Government watchdog Judicial Watch has been looking into claims that former U.S. ambassador to Ukraine Marie Yovanovitch – one of the Democrats’ star impeachment witnesses against President Trump – set up a program to spy on Americans.
Among the alleged targets were Rudy Giuliani; Donald Trump Jr.; Michael McFaul, Obama’s ambassador to Russia; and media figures Laura Ingraham, Sean Hannity, Jack Posobiec, Dan Bongino, Ryan Saavedra, Sebastian Gorka, John Solomon, Lou Dobbs and Pamella Geller.
“Was the Ukraine Embassy illegally monitoring American critics of Ambassador Yovanovitch?” asked Judicial Watch President Tom Fitton.
“It is disturbing that the State Department stonewalled Judicial Watch’s requests for information on this controversy until after the impeachment of President Trump.”
Judicial Watch has filed two Freedom of Information lawsuits against the State Department to obtain documents tied to the alleged monitoring of Trump’s family, lawyer and journalists under order of Yovanovitch.
Yovanovitch was removed from her post last year.
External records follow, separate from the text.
At the ML-r²SCAN with hybrid band edges level, a-Zr<sub>0.9</sub>Nb<sub>0.1</sub>O<sub>1.49</sub>N<sub>0.37</sub>/4H-SiC (remark: a learned potential made the glass; this method failed a lab check) shows a conduction band offset (Zr<sub>0.9</sub>Nb<sub>0.1</sub>O<sub>1.49</sub>N<sub>0.37</sub> relative to 4H-SiC) of -0.4 eV. At the ML-r²SCAN level, Ra8Ca7CuO16 (P1) shows a K<sub>0</sub> of 76 GPa. At the ML-r²SCAN and r²SCAN+rVV10 level, SnSrSe<sub>2</sub> (Pmc2<sub>1</sub>) shows an optical permittivity ε<sub>opt</sub> of 11. According to ML-r²SCAN+rVV10, TaCs2SCl5 (I4mm) has an average electron effective mass of 2.0 m_0. At the ML-r²SCAN level, SrHCl (P6522) (at 300 K) shows a lattice contribution to thermal conductivity in the isotopically pure limit of 4 W m⁻¹ K⁻¹. At the ML-r²SCAN level, amorphous Ca41Co36Zr23 (remark: a learned potential made the glass) shows a density ρ of 3.7 g/cc. At the ML-r²SCAN+rVV10 level, a film of Li(110) on CdF<sub>2</sub>(110) (remark: this method failed a lab check) shows a work of separation of 2.5 J m⁻². According to ML-r²SCAN, YAl<sub>2</sub>Ba<sub>5</sub> (I4/mcm) has a K<sub>0</sub> of 16 GPa. At the ML-r²SCAN+rVV10 with HSE06 band edges level, LaRhO<sub>3</sub>(100) (Pnma)/Cu<sub>2</sub>SiS<sub>3</sub>(010) (Cc) shows a valence band offset (LaRhO<sub>3</sub> relative to Cu<sub>2</sub>SiS<sub>3</sub>) of -0.6 eV. According to ML-HSE06, Li3SbTe3 (P213) has an optical permittivity ε<sub>opt</sub> of 7.9. At the ML-r²SCAN level, the a-Al<sub>2</sub>O<sub>3</sub>–crystalline W<sub>3</sub>Zn interface (remark: a learned potential made the glass) shows a work per unit area to separate the interface without relaxation of 2.4 J m⁻². At the ML-r²SCAN+rVV10 level, NbMnTe<sub>5</sub> (P-62m) shows a predicted energy gap of 0.0 eV. At the ML-r²SCAN level, the a-HfO<sub>2</sub>–SiSb interface (remark: a learned potential made the glass; this method failed a lab check) shows an EWF of 4.0 eV. At the ML-r²SCAN level, Co<sub>2</sub>RbSe<sub>2</sub> (I4/mmm) shows a K<sub>0</sub> of 41 GPa. At the ML-r²SCAN+U and HSE06 level, Ni<sub>3</sub>Mg<sub>5</sub>S<sub>8</sub> (R-3m) shows an ε<sub>s</sub> of 14. At the ML-r²SCAN+U level, CsSc(CO3)2 (R-3) shows a hole mass of 5 m_0.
ML estimates for possibly hypothetical materials (not first-principles results)

SnSrF₄ (space group P4/nmm) / ML-r2SCAN+rVV10 / valence-band hole effective mass: 2.37 mₑ
BiZn₂LiS₄ (space group I4̄2m) / ML-r2SCAN / valence-band hole effective mass: 0.79 mₑ
Ni₃Sr₂O₈ (space group C2/m) / ML-r2SCAN+U / valence-band hole effective mass: 3.8 mₑ
C₄H₈Br₂O (space group C2/c) / ML-r2SCAN+rVV10 / valence-band hole effective mass: 5.3 mₑ
Ni₃Cu₂GaSbTeO₁₂ (space group P2₁2₁2₁) / ML-r2SCAN+U / valence-band hole effective mass: 12.6 mₑ
BeZnP₂ON₄ (space group Cmc2₁) / ML-r2SCAN / valence-band hole effective mass: 1.51 mₑ
Sr2AgCl6 (space group P4) / ML-r2SCAN+rVV10 / valence-band hole effective mass: 7.0 mₑ
Hf7ZrO16 (space group Fm-3m) / ML-r2SCAN, averaged at 300 K, over all directions / avg. mh*: 1.50 mₑ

At the ML-r2SCAN+rVV10 level, amorphous B36N25H33Ta6 at 1.893 g/cm³ (remark: a learned potential made the glass) shows a formation energy E_f of -0.6 eV per atom.

According to ML-r2SCAN+rVV10, amorphous aluminum-antimony-selenium (21 at.% Al, 31 at.% Sb and 48 at.% Se) (remark: a learned potential made the glass) has a formation energy E_f of -0.5 eV per atom.

According to ML-r2SCAN+rVV10, amorphous aluminum-silicon-hydrogen (37 at.% Al, 44 at.% Si and 19 at.% H, density 2.322 g/cm³) (remark: a learned potential made the glass) has a formation energy E_f of 0.1 eV per atom.

According to ML-r2SCAN+rVV10, a-Sn-Zn-Al-In-O (cation ratio Sn:Zn:Al:In = 67:18:9:6) (remark: a learned potential made the glass) has a formation energy E_f of -1.8 eV per atom.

Estimates, from a fitted model

Columns: ML-estimated bandgap [electronvolts]; ML-estimated volume per atom [Å³ per atom]; ML-estimated heat of formation [eV per atom]
Cs2PdO2: 1.77 21.7 -1.2
KZr2AgF11: 2.70 15.50 -3.3
Gd2FeS4: 1.33 21.6 -1.8
Ag₃S₅: 1.83 21.0 -0.09
SnV2TeO8: 2.22 13.17 -2.0
VAgBaTe₄: 0.45 31.6 -0.75
NaLi₂As: 1.76 18.28 -0.71
InSiAgS₄ (space group Fdd2): 2.88 22.8 -0.68
Rb₂Li₂GeSe₄: 2.51 28.1 -1.2
Ca3As0.3P0.7N: 1.56 21.3 -1.2
LaFeAs₀.₈Bi₀.₂O: 0.25 18.18 -1.9
K3Bi2Br9: 2.63 35.9 -1.3
RbEu₂Br₄.₃Cl₀.₇: 3.23 33.4 -2.4
CuGa₀.₉₁In₀.₀₉S₂: 2.34 19.01 -0.73
Lu0.17Pr0.83VO4: 3.34 14.36 -3.1
DyP₂AuO₈: 2.94 13.27 -2.4
Pb₀.₂₅Mn₀.₇₅Cl₂: 4.25 24.4 -1.5
HgCl₀.₆Br₁.₄: 3.40 31.1 -0.64
Mo₀.₉₇Hf₀.₀₃Se₂: 1.45 20.1 -0.8
K2Sn(AsSe3)2: 1.50 28.8 -0.61
TbV₀.₉₄P₀.₀₆O₄: 3.58 13.50 -3.2
Cs₇P₄Nb: 1.47 39.5 -0.59
Rb₃SrIn₈P₃S₁₀: 2.13 27.7 -1.0
La₃MgAlS₇: 3.15 23.0 -2.1
In₁.₉₇Sn₀.₀₃O₃: 3.47 12.84 -1.9
Ti₂N₂S (space group P3̄m1): 1.58 12.20 -1.6
Ba2.95Sr0.05Ge2B6O16: 5.22 11.80 -2.8
NaIn₂CuSe₄: 1.31 26.7 -0.71
CsPbBr₁.₀₈Cl₁.₉₂: 2.70 36.2 -1.6
EuO₂: 2.31 13.14 -2.9
C₆S₂O₃F₄: 3.47 14.10 -0.77
Cd2GdErTe5: 1.06 31.5 -1.1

Giuliani, a personal attorney for Trump, told Laura Ingraham on “The Ingraham Angle” that he helped force out Yovanovitch because she was corrupt and obstructing the investigation into Ukraine and the Bidens.
A Fox New report about the same time said Yovanovitch “communicated via her personal email account with a Democratic congressional staffer concerning a ‘quite delicate’ and ‘time-sensitive’ matter – just two days after the whistleblower complaint that kickstarted the inquiry was filed, and a month before the complaint became public.”
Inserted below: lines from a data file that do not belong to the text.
# ML estimates for real and hypothetical materials (not simulated directly)

AlCu on amorphous Al2O3; ML-DFT (r2SCAN) (remark: a learned potential made the glass); unrelaxed work of separation: 1.43 J/m²
Li4In3AlSe8 in P1; ML-DFT (r2SCAN); static dielectric constant: 8.1
Ba2Na2GeO6 in I-42m; ML-DFT (r2SCAN); bulk modulus: 65 GPa
Li6Cu2ZnGe3 in Imm2; ML-r²SCAN+rVV10; bulk modulus: 64 GPa
Mn4Fe6O15 in C2/c; ML-r²SCAN+U+rVV10; electron effective mass: 6.5 electron masses
CsRbHfSe3 in P21/m, Cs vacancy; ML-hybrid DFT (HSE06) (remark: further charges may be stable); transition level above valence band (0/-1): 0.31 eV
Mg4N5 in I4/m; ML-DFT (PBEsol); phonon-limited resistivity at 300 K: 66 μΩ cm
interface between amorphous Sr0.8Hf0.2O1.2 and Ge; ML-r²SCAN with hybrid band edges (remark: a learned potential made the glass; this method failed a lab check); electron barrier: 2.14 eV
GaSb0.6875As0.3125/GaAs0.3125P0.4375Sb0.25 heterojunction (substrate: GaAs(110)); ML-HSE06 + SOC (remark: this method failed a lab check); electron barrier from the first layer into the second: 0.28 eV
Bi2MnTiO6 in R3, neutral O vacancy, oxygen-rich environment; ML-DFT (r2SCAN); formation energy: 3.89 eV
Ba28Ca7LaMn4Ge16 in C2/c; ML-DFT (r2SCAN); plasma frequency: 0.66 eV
BaZrN2 in Cmce, Zr vacancy; ML-hybrid DFT (HSE06) (remark: further charges may be stable); transition level above valence band (+1/0): 1.21 eV
CoCr on amorphous HfSiO4; ML-DFT (r2SCAN) (remark: a learned potential made the glass); unrelaxed work of separation: 1.41 J/m²
SrLaMnTaO6 in Pc; ML-hybrid DFT (HSE06); electronic permittivity: 4.24
Ga0.25In0.75As/AlSb0.625As0.375 heterojunction (substrate: GaAs0.5625Sb0.4375(001)); ML-HSE06 + SOC (remark: this method failed a lab check); electron barrier from the first layer into the second: 0.97 eV
Co2FeIn in Fm-3m; ML-DFT (r2SCAN); predicted band gap: 0.00 eV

Task: estimate the ML-r2SCAN+rVV10 result for Cs3HfSb2 [Ibam].
Answer: cohesive energy (E_coh) 3.0 eV per atom

Q: What does ML-DFT-r2SCAN give for Tm2Lu3NbH12 [Immm]?
A: The cohesive energy (E_coh) is 3.8 eV per atom.

Q: What does ML-r2SCAN+rVV10 give for F₂O₂Zn₃ [C2/c]?
A: The cohesive energy (E_coh) is 3.8 eV per atom.

Task: estimate the ML-DFT-r2SCAN result for Hf₄LuN₅ [I4/m].
Answer: cohesive energy (E_coh) 7.4 eV per atom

Task: estimate the ML-r2SCAN meta-GGA result for InRh3Ba2 (R-3m, #166).
Answer: estimated energy band gap 0.0 eV

Q: What does ML-r2SCAN meta-GGA give for a RuAu2O5(10-12) slab (P63mc, #186)?
A: The surface energy γ is 0.5 J m⁻².

Q: What does ML-r2SCAN meta-GGA give for Ni6Sr5C4 (C2/m, #12)?
A: The plasma frequency is 2.2 eV.

Q: What does ML-r2SCAN+rVV10 with HSE06 band edges give for a CsCl-type HoHg(110) contact on orthorhombic Cd2GeAs4(001) (remark: this method failed a lab check; 4f levels left out)?
A: The n-type Schottky barrier is 0.5 eV.

Q: What does ML-HSE06 on a learned potential's paths give for Ga diffusion via vacancies in Ga4C3 (R-3m, #166) (ion charge: 3, path: the easiest)?
A: The diffusion barrier is 0.8 eV.

Task: estimate the ML-r2SCAN meta-GGA result for H/C site exchange in C5H10 (P21/c, #14) (charge: 0).
Answer: formation energy of a close antisite pair 1.4 eV

Q: What does ML-r2SCAN meta-GGA give for Zr4YLa3O14 (R-3m, #166)?
A: The estimated energy band gap is 4.2 eV.

Q: What does ML-r2SCAN meta-GGA give for Sn8Ni3Mg4 (P-4m2, #115)?
A: The G-modulus is 22 GPa.

Task: estimate the ML-HSE06 with spin–orbit coupling result for the Si0.46875Ge0.53125/Si0.90625Ge0.09375 heterojunction, strained to Si0.625Ge0.375 (001) (remark: this method failed a lab check).
Answer: band offset CBM(Si0.90625Ge0.09375) − CBM(Si0.46875Ge0.53125) -0.4 eV

Q: What does ML-r2SCAN meta-GGA give for amorphous Si37Al32Y31 oxide (remark: a learned potential made the glass)?
A: The formation energy per atom is -3.3 eV/atom.

Q: What does ML-r2SCAN with HSE06 band edges give for PdCoO2 in contact with 4H-SiC(000-1) (remark: this method failed a lab check)?
A: The n-type Schottky barrier is 1.8 eV.

Q: What does ML-HSE06 hybrid DFT give for Mo8Zn3MnO24 (P4/mmm, #123)?
A: The estimated energy band gap is 1.0 eV.

Task: estimate the ML model of a dielectric-dependent hybrid with spin–orbit coupling result for the KTa0.5Sb0.5O3/SrGeO3 heterojunction, strained to SrTiO3 (001) (remark: this method failed a lab check).
Answer: band offset CBM(SrGeO3) − CBM(KTa0.5Sb0.5O3) -2.6 eV

Q: What does ML-r2SCAN meta-GGA give for a Gd4SiS3(10-17) slab (R-3m, #166)?
A: The work function Φ is 2.9 eV.

Task: estimate the ML-r2SCAN meta-GGA result for amorphous Si32Hf32La28Al8 oxynitride with 14% N (remark: a learned potential made the glass).
Answer: static dielectric constant ε0 15

Q: What does ML-HSE06 hybrid DFT give for a Rb3O3P(100) slab (I4cm, #108) (from the bulk band edges)?
A: The IP is 2.4 eV.

Task: estimate the ML-r2SCAN+rVV10 result for Bi3Cu3NpK4S10 (P-1, #2).
Answer: electron band mass 8 m_e

Q: What does ML-r2SCAN+rVV10 give for Tc2Re3Nd5Cs10N20 (P-1, #2)?
A: The G-modulus is 18 GPa.

Task: estimate the ML-HSE06 hybrid DFT result for a VLi3Se2S2(010) slab (Cmm2, #35) (from the bulk band edges).
Answer: IP 6.3 eV

Task: estimate the ML-r2SCAN+rVV10 with HSE06 band edges result for the Zn(0001)–NaCl(110) interface.
Answer: n-type Schottky barrier 2.8 eV

Task: estimate the ML-r2SCAN meta-GGA result for Ti6Ge3MoW2N18 (P1, #1).
Answer: electron band mass 1.0 m_e

Q: What does ML-r2SCAN meta-GGA give for Ag6Po2AsPt6O (P4/mmm, #123)?
A: The plasma frequency is 3.9 eV.

Task: estimate the ML-r2SCAN+rVV10 result for MnMg2Te3 (Imm2, #44).
Answer: heat of formation -0.9 eV/atom

Task: estimate the ML-r2SCAN meta-GGA result for a Ti2PtNi2O8(111) slab (C2/m, #12).
Answer: surface energy γ 1.2 J m⁻²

Values estimated by a neural network for known or invented materials (not simulated directly):

## ordered Zr0.25Hf0.75N in R32
ML-r2SCAN, quasi-harmonic to first order results
r2SCAN-calculated average linear thermal expansivity at T = 300 K: 6.3 10⁻⁶/K

## SrLa2O6 in P-31m, O migration by the interstitial mechanism, path: the easiest
ML-HSE06 on a learned potential's paths results
activation energy for migration: 1.26 eV

## NiAgSbTe3 in P2_12_12_1, Ag antisite on the Ni site, in the growth regime where the defect forms most readily
ML-r2SCAN with HSE06 band edges results
remark: further charges may be stable
defect formation energy at mid-gap: 0.46 eV

## junction between Si0.46875Ge0.53125 and Si0.28125Ge0.65625Sn0.0625, strained to Si0.25Ge0.75 (110)
ML-HSE06 with spin–orbit coupling results
remark: this method failed a lab check
valence-band edge of Si0.46875Ge0.53125 above that of Si0.28125Ge0.65625Sn0.0625: -0.29 eV

## MoBaB2O7 in Pbcm, at a temperature of 300 K
ML-r²SCAN results
k_L (no isotope scattering): 1.67 W m⁻¹ K⁻¹

## junction between InAs0.8125P0.1875 and In0.5Al0.5As, strained to Al0.0625Ga0.9375As0.3125Sb0.6875 (001)
ML-HSE06 with spin–orbit coupling results
remark: this method failed a lab check
valence-band edge of InAs0.8125P0.1875 above that of In0.5Al0.5As: 0.21 eV

## junction between GaSb and AlAs0.25Sb0.75, strained to AlSb (110)
ML-HSE06 with spin–orbit coupling results
remark: this method failed a lab check
conduction-band edge of AlAs0.25Sb0.75 above that of GaSb: 0.43 eV

## Ti6O(10-10)/WSe2(0001) interface, fit 2
ML-r2SCAN+rVV10 results
remark: this method failed a lab check
work of separation: 1.31 J/m^2

## P63/mmc AgAlO2(10-10) on Fd-3m Si(111), fit 3
ML-r2SCAN+rVV10 with HSE06 band edges results
valence-band edge of AgAlO2 above that of Si: -1.72 eV

## PtIrBe12O16 in P-1
ML-r2SCAN+U results
enthalpy of formation: -2.53 eV per atom

## W on diamond(001)
ML-r2SCAN with HSE06 band edges results
remark: this method failed a lab check
electron Schottky barrier: 4.18 eV

## (001) W5Ge6 surface in I4/mmm
ML-r²SCAN results
E_vac − E_F: 4.49 eV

The communication appeared to conflict with statements she made to U.S. Rep. Lee Zeldin, R-N.Y., about an email she received Aug. 14 from a staffer, Laura Carey. Yovanovitch said under oath she never responded to the email.
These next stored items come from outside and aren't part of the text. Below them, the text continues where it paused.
Predictions of a model fitted to DFT (not simulated directly)

When hexagonal CuScO2 (11-20) on a monoclinic Cu2GeSe3 (010) substrate is calculated with ML-r2SCAN+rVV10 with HSE06 band edges, the band offset VBM(film) − VBM(substrate) is -1.20 eV. When tetragonal CaHBr (001) on a cubic Lu2Ti2O7 (110) substrate is calculated with ML-r2SCAN+rVV10 with HSE06 band edges, the band offset VBM(film) − VBM(substrate) is -0.20 eV. When tetragonal ZrSiO4 (110) on a cubic Ge (100) substrate is calculated with ML-r2SCAN+rVV10 with HSE06 band edges, the band offset VBM(film) − VBM(substrate) is -4.81 eV. When orthorhombic CaTiO3 (010) on a trigonal Si3N4 (10-10) substrate, coincidence cell 2 is calculated with ML-r2SCAN+rVV10 with HSE06 band edges, the band offset VBM(film) − VBM(substrate) is -1.54 eV. When C2/c LiTa3O8(010) on R-3c Ga2O3(0001) is calculated with ML-r2SCAN+rVV10 with HSE06 band edges, the band offset VBM(film) − VBM(substrate) is -0.62 eV. We ran ML-r2SCAN+rVV10 with HSE06 band edges on cubic Cu3VS4 (110) on a SiO2 (101) (I-42d) substrate and found that its band offset VBM(film) − VBM(substrate) is 3.70 eV. When monoclinic YTaO4 (001) on a rhombohedral SrCN2 (01-12) substrate is calculated with ML-r2SCAN+rVV10 with HSE06 band edges, the band offset VBM(film) − VBM(substrate) is -1.94 eV. When R-3m CdCN2(01-12) on R-3m Sr3P2O8(01-12) is calculated with ML-r2SCAN+rVV10 with HSE06 band edges, the band offset VBM(film) − VBM(substrate) is 2.05 eV. When Fd-3m CoCr2O4(100) on Ibam Ba2ZnAs2(010) is calculated with ML-r2SCAN+rVV10 with HSE06 band edges, the band offset VBM(film) − VBM(substrate) is -1.87 eV. We ran ML-r2SCAN+rVV10 with HSE06 band edges on rhombohedral Ga2O3 (0001) on a hexagonal GaN (0001)A substrate and found that its band offset VBM(film) − VBM(substrate) is -1.26 eV. We ran ML-r2SCAN+rVV10 with HSE06 band edges on P63/mmc K3P(10-10) on P-3m1 MgI2(0001) and found that its band offset VBM(film) − VBM(substrate) is 3.73 eV. We ran ML-r2SCAN+rVV10 with HSE06 band edges on Fm-3m CaSe(100) on Fm-3m KCl(100) and found that its band offset VBM(film) − VBM(substrate) is 3.11 eV. When F-43m CuBr(110) on P212121 GeF2(101) is calculated with ML-r2SCAN+rVV10 with HSE06 band edges, the band offset VBM(film) − VBM(substrate) is 1.94 eV. We ran ML-r2SCAN+rVV10 with HSE06 band edges on tetragonal HgCdTe2 (112) [zincblende (110)] on a cubic InP (110) substrate and found that its band offset VBM(film) − VBM(substrate) is 0.39 eV. When rhombohedral MgPSe3 (0001) on a tetragonal AgIn5Se8 (001) substrate is calculated with ML-r2SCAN+rVV10 with HSE06 band edges, the band offset VBM(film) − VBM(substrate) is -0.84 eV. When P2/c GdTaO4(010) on Fm-3m GeTe(100) is calculated with ML-r2SCAN+rVV10 with HSE06 band edges (remark: 4f levels left out), the band offset VBM(film) − VBM(substrate) is -4.25 eV.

Formula; Method; Remark; Estimated gap with tail states [eV]
a-Ti0.57Si0.25Al0.18O1.91; ML-hybrid DFT (HSE06); a learned potential made the glass; 4.15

Compound & Space group & Theory & Remark & Result \\
\hline
Ti5Zn3Ag3As6Se4 & P4/mmm & ML-r2SCAN meta-GGA & - & shear modulus 37 GPa \\
AuSn$_4$(110)/BaZrO$_3$(100) interface & - & ML-r2SCAN+rVV10 with HSE06 band edges & this method failed a lab check & electron barrier 1.4 eV \\
CuIr$_2$Si$_2$ & I4/mmm & ML-r2SCAN meta-GGA & - & predicted band gap 0.0 eV \\
a-(Ta$_2$O$_5$)$_{0.357}$(ZrO$_2$)$_{0.45}$(B$_2$O$_3$)$_{0.194}$ & - & ML-r2SCAN+rVV10 & a learned potential made the glass & formation energy -3.1 eV/atom \\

Judicial Watch said it started investigating the alleged monitoring last October.
“Yovanovitch reportedly ordered monitoring keyed to the following search terms: ‘Biden,’ ‘Giuliani,’ ‘Soros’ and ‘Yovanovitch,'” the watchdog said.
“Prior to being recalled as ambassador to Ukraine in the spring Yovanovitch reportedly created a list of individuals who were to be monitored via social media and other means,” Judicial Watch said. “Ukraine embassy staff made the request to the Washington, D.C., headquarters office of the department’s Bureau of European and Eurasian Affairs. After several days, Yovanovitch’s staff was informed that the request was illegal and the monitoring either ceased or was concealed via the State Department Global Engagement Center, which has looser restrictions on collecting information.”
“This is not an obscure rule, everyone in public diplomacy or public affairs knows they can’t make lists and monitor U.S. citizens unless there is a major national security reason,” according to a senior State Department official. If the illicit operation occurred, it seems to indicate a clear political bias against the president and his supporters. Yovanovitch, a career diplomat who has also led American embassies in Kyrgyzstan and Armenia, was appointed ambassador to Ukraine by Obama in 2016. She was recalled by the State Department in May and remains a State Department employee in Washington D.C.
The lawsuits came after the government did not respond to requests for documentation filed last October.
Judicial Watch explained: “On October 10, 2019, Congressman Devin Nunes told Sean Hannity on his program that, ‘What I’ve heard is that there were strange requests, irregular requests to monitor not just one journalist, but multiple journalists…’ Hannity followed this statement by adding, multiple sources also told him that they, ‘believe there is evidence that government resources were used to monitor communications’ of U.S. journalists and that Yovanovitch may have been involved. Yovanovitch was questioned on the issue during the impeachment proceeding in the House and seemed to deny any illegal monitoring took place.”